Luke was craving a Subway Vegetarian Delight sandwich, as it was after one and he was so spontaneous about going for a ride with me hadn’t had breakfast. Our GPS revealed a Subway six blocks away across the street from the Emeryville Amtrak station, the end of the line for the California Zephr that I came out on. It was a small, quiet station, serving a handful of trains a day, including the train that services the Pacific Coast from Seattle to San Diego. Luke is already plotting to take it to Seattle with his bike and riding back.
After our pause for lunch we biked two miles to the REI in Berkeley, where the legendary outdoor equipment company got its start. It had the tent identical to what had been stolen from me, but not the duffle. All its duffles were a much upgraded and much more expensive version to what I had bought at REI ten years ago, and without the same capacity, the most crucial thing. One came close, but its frills made it too costly, so I will take my search elsewhere.
Luke stayed outside to guard my bike, but mostly not to go inside and be tempted to buy things he didn’t need. We’d biked over thirty miles, the most he’d done in a while. He hoped his legs had enough energy the next day to ride the velodrome in San Jose, as he had been planning. We bade each other farewell, fully confident there’d be more rides together in the future.

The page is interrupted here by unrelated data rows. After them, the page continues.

Cu2 -0.00080 0.00080 -0.00092
Cu3 0.13019 0.13118 0.01390
Cu4 -0.00168 -0.00027 -0.00041
Cu5 -0.00005 0.00026 0.00042
Cu6 0.00125 0.00016 0.00158
Cu7 -0.00033 0.00265 0.00046
Cu8 0.00105 -0.00088 -0.00095
Se1 0.00059 -0.00071 -0.00008
Se2 -0.00326 0.00019 -0.00026
Se3 0.00353 0.00049 0.00071
Se4 -0.00369 -0.00108 -0.00008
Se5 -0.00407 0.00314 0.00316
Se6 0.00018 0.00335 0.00051
Se7 -0.00073 0.00042 0.00066
Se8 0.00392 0.00106 0.00048
Se9 0.00179 0.00180 0.00014
Se10 0.00181 -0.01540 0.01636
Se11 0.00046 0.00138 0.00081
Se12 -0.02694 -0.01006 -0.01467

Cu3 moved by -0.00087 0.01498 0.00001
O1 -0.00492 0.00156 -0.00158
O2 0.00273 -0.00065 0.00189
O3 0.00049 0.00259 0.00100
O4 0.00190 0.00021 0.00021
O5 0.00695 -0.00449 0.00172
O6 0.04588 0.06680 0.00984
O7 0.00055 -0.00412 -0.00088
O8 -0.00052 -0.00001 0.00067
O9 0.00023 0.00103 -0.00060
O10 -0.00032 0.00301 0.00178
O11 -0.00184 0.00009 -0.00040
O12 -0.00280 -0.00011 -0.00008
O13 -0.00036 -0.00838 0.00129
O14 -0.00098 0.00624 0.00000
O15 -0.00065 -0.00027 0.00009
O16 0.00043 0.00151 0.00115
O17 0.00188 0.00433 -0.00459
O18 -0.00053 0.00100 0.00029
O19 -0.00429 -0.00435 0.00104
O20 -0.00005 -0.00297 0.00152
O21 0.00091 -0.00028 -0.00022
O22 -0.00062 -0.00225 -0.00121
O23 -0.00009 0.00485 -0.00250
O24 0.00060 -0.00371 -0.00099
O25 -0.00069 -0.00085 -0.00125
O26 0.00115 0.00078 0.00046
O27 -0.00007 -0.00188 -0.00215
O28 0.00096 0.00015 0.00111
O29 0.04742 0.08392 -0.00539
O30 -0.00090 -0.00138 0.00124
O31 -0.00063 0.00337 0.00210
O32 0.00329 0.00271 -0.00309
Mg1 0.00304 0.00404 0.00550
Mg2 0.00012 0.00081 -0.00102
Mg3 0.00501 0.00642 -0.01016
Mg4 0.00005 0.00024 0.00070
Cu1 -0.00479 -0.00236 -0.00632
Cu2 -0.00083 0.00096 -0.00096
Cu3 -0.12416 -0.20183 0.00980
Cu4 -0.00158 0.00045 -0.00038
Cu5 0.00014 0.00068 0.00021
Cu6 0.00579 -0.00168 0.00107
Cu7 -0.00036 -0.00035 -0.00043
Cu8 0.00104 -0.00076 -0.00101
Se1 -0.00026 0.00097 0.00180
Se2 -0.00270 -0.00580 -0.00054
Se3 0.00222 0.00676 0.00234
Se4 -0.00359 -0.00185 -0.00138
Se5 -0.00478 -0.00534 0.00066
Se6 -0.00332 0.01128 0.00170
Se7 -0.00058 -0.00032 0.00021
Se8 0.00275 0.00394 -0.00014
Se9 0.00130 0.00173 -0.00073
Se10 0.01062 0.02833 -0.02512
Se11 0.00069 0.00134 0.00113
Se12 0.01903 0.00394 0.02059

Cu3 moved by 0.00087 -0.01498 -0.00001
O1 0.00116 -0.00228 0.00198
O2 0.00274 -0.00073 0.00162
O3 -0.00573 -0.00129 -0.00445
O4 0.00192 0.00036 -0.00066
O5 -0.00416 0.00684 0.00202
O6 -0.04710 -0.07214 -0.00982
O7 0.00054 -0.00179 -0.00153
O8 -0.00033 -0.00012 0.00091
O9 0.00064 -0.00092 -0.00097
O10 -0.00077 0.00292 0.00062
O11 -0.00174 0.00043 0.00006
O12 0.00009 -0.00229 -0.00368
O13 -0.00017 0.00369 0.00071
O14 0.00112 -0.00529 0.00027
O15 -0.00187 0.00240 -0.00015
O16 0.00043 0.00023 0.00027
O17 -0.00035 -0.00199 0.00252
O18 -0.00058 0.00127 -0.00119
O19 0.00085 -0.00001 0.00111
O20 -0.00007 -0.00275 0.00134
O21 0.00161 -0.00184 0.00027
O22 -0.00023 0.00050 -0.00021
O23 0.00062 -0.00020 0.00050
O24 -0.00066 0.00271 0.00054
O25 -0.00154 0.00103 -0.00144
O26 0.00065 0.00014 -0.00080
O27 -0.00171 0.00096 0.00244
O28 0.00127 -0.00033 0.00151
O29 -0.04116 -0.08130 0.00689
O30 -0.00073 -0.00115 0.00087
O31 0.00076 0.00251 -0.00491
O32 0.00012 0.00162 0.00093
Mg1 -0.00306 -0.00404 -0.00551
Mg2 -0.00012 -0.00082 0.00101
Mg3 -0.00490 -0.00639 0.01002
Mg4 -0.00004 -0.00023 -0.00070
Cu1 0.00658 0.00077 0.00832
Cu2 -0.00084 0.00068 -0.00085
Cu3 0.12369 0.20134 -0.01096
Cu4 -0.00184 -0.00093 -0.00011
Cu5 -0.00003 0.00004 0.00036
Cu6 -0.00233 0.00218 -0.00059
Cu7 -0.00187 0.00206 0.00236
Cu8 0.00114 -0.00096 -0.00087
Se1 0.00159 -0.00117 -0.00298
Se2 -0.00152 0.00144 0.00285
Se3 0.00414 -0.00355 -0.00020
Se4 -0.00331 -0.00039 0.00041
Se5 -0.00162 0.00224 -0.00269
Se6 0.00741 -0.00681 -0.00395
Se7 -0.00081 0.00055 0.00103
Se8 0.00413 -0.00173 0.00116
Se9 0.00155 0.00224 0.00078
Se10 -0.01241 -0.03172 0.02320
Se11 0.00054 0.00154 0.00094
Se12 -0.02166 -0.00751 -0.02061

Cu3 moved by -0.00001 -0.00074 0.01498
O1 -0.00330 -0.00119 0.00074
O2 0.00404 -0.00158 -0.00009
O3 -0.00138 -0.00001 -0.00200
O4 0.00198 0.00044 -0.00053
O5 -0.00199 0.00517 0.00462
O6 0.00728 0.00178 0.02018
O7 0.00040 -0.00176 -0.00204
O8 -0.00097 0.00006 -0.00035
O9 0.00087 -0.00068 -0.00058
O10 -0.00112 0.00255 -0.00089
O11 -0.00220 -0.00012 -0.00013
O12 -0.00128 -0.00017 -0.00071
O13 -0.00083 -0.00051 0.00238
O14 0.00786 -0.01177 -0.00636
O15 -0.00163 0.00138 -0.00116
O16 0.00067 0.00029 -0.00133
O17 0.00117 0.00248 -0.00145
O18 -0.00049 0.00229 -0.00143
O19 -0.00165 -0.00134 0.00241
O20 0.00034 -0.00324 0.00026
O21 0.00032 0.00052 -0.00325
O22 -0.00043 -0.00139 -0.00143
O23 -0.00091 0.00246 -0.00063
O24 -0.00050 0.00017 0.00155
O25 -0.00100 -0.00005 -0.00037
O26 0.00096 0.00068 -0.00330
O27 -0.00040 -0.00055 0.00359
O28 0.00095 0.00013 -0.00874
O29 -0.00167 -0.00757 0.01544
O30 -0.00044 -0.00100 -0.00038
O31 -0.00103 0.00194 -0.00210
O32 -0.00075 -0.00314 -0.00181
Mg1 0.00246 0.00223 -0.00418
Mg2 -0.00004 -0.00066 0.00283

I’d had another farewell the night before with Doug, that was more of a “see you in a few months in Telluride” than a goodbye, as we go back over twenty years of spending several weeks together in the high mountains of southeast Colorado working for the Telluride Film Festival. Doug was able to take a few hours from his Uber-driving to see a movie and have dinner. We met at the old-time single-screen Clay Theatre on Fillmore, part of the Landmark chain, to see one of the five Oscar nominees for best foreign picture, “Never Look Away,” a German epic spanning three decades of an artist’s life from his youth in Hitler’s time to his escape from East Germany, where he was an accomplished artist and had his acclaimed murals painted over after he fled the country. It was good, but is no threat to Roma. I enjoyed sitting in this historic theater with lush red curtains lining its side almost as much as the movie. It is keeping alive “The Rocky Horror Picture Show” phenomenon with a screening on the last Saturday of every month.
Doug was happy to see the film as he and his partner Tim, a college professor of film, will be attending a cinema conference in Hamburg this June and continuing on to Berlin. It was nice to see Tim as well, as his teaching has kept him from Telluride the last few years. I had hoped I might spend the day with Doug in his front seat pretending I was an apprentice, really getting to know the city and fully catching up with him, but that is not allowed.
Instead I had a leisurely day visiting the three Carnegies I had missed the day before. Two were branches just a mile apart—Noe Valley and Mission. I unwisely approached Noe Valley on Castro, up and over an insanely steep three-block climb. It is no wonder that one sees an occasional sign on the back of cars warning “Stick Shift, Roll Back, Stay Away.” The climb at least earned me a gradual descent to Mission.
Mission celebrated a handful of authors on its frontside including Dickens, Tolstoi, Hugo, Poe, Twain and Eliot, the last two the only ones with first names included, though Eliot’s was an abbreviated Geo. But the best part of its exterior was a vinyl banner proclaiming “Life, Liberty, Libraries.”
The former Main Library was also adorned with the names of authors, probably puzzling those who knew the buildings now as the Asia Art Museum. It’s original identity had been entirely erased other than these non-Asian authors. It was a Versailles of a building filling a full block right across from the even bigger new library and several other spectacular municipal buildings around a huge open square. It was very grand and very European. I returned to the Golden Gate Branch, near the Clay Theatre, to read before meeting up with Doug and Tim for our matinee. A movie, some biking, a few Carnegies and seeing old friends—an optimum day.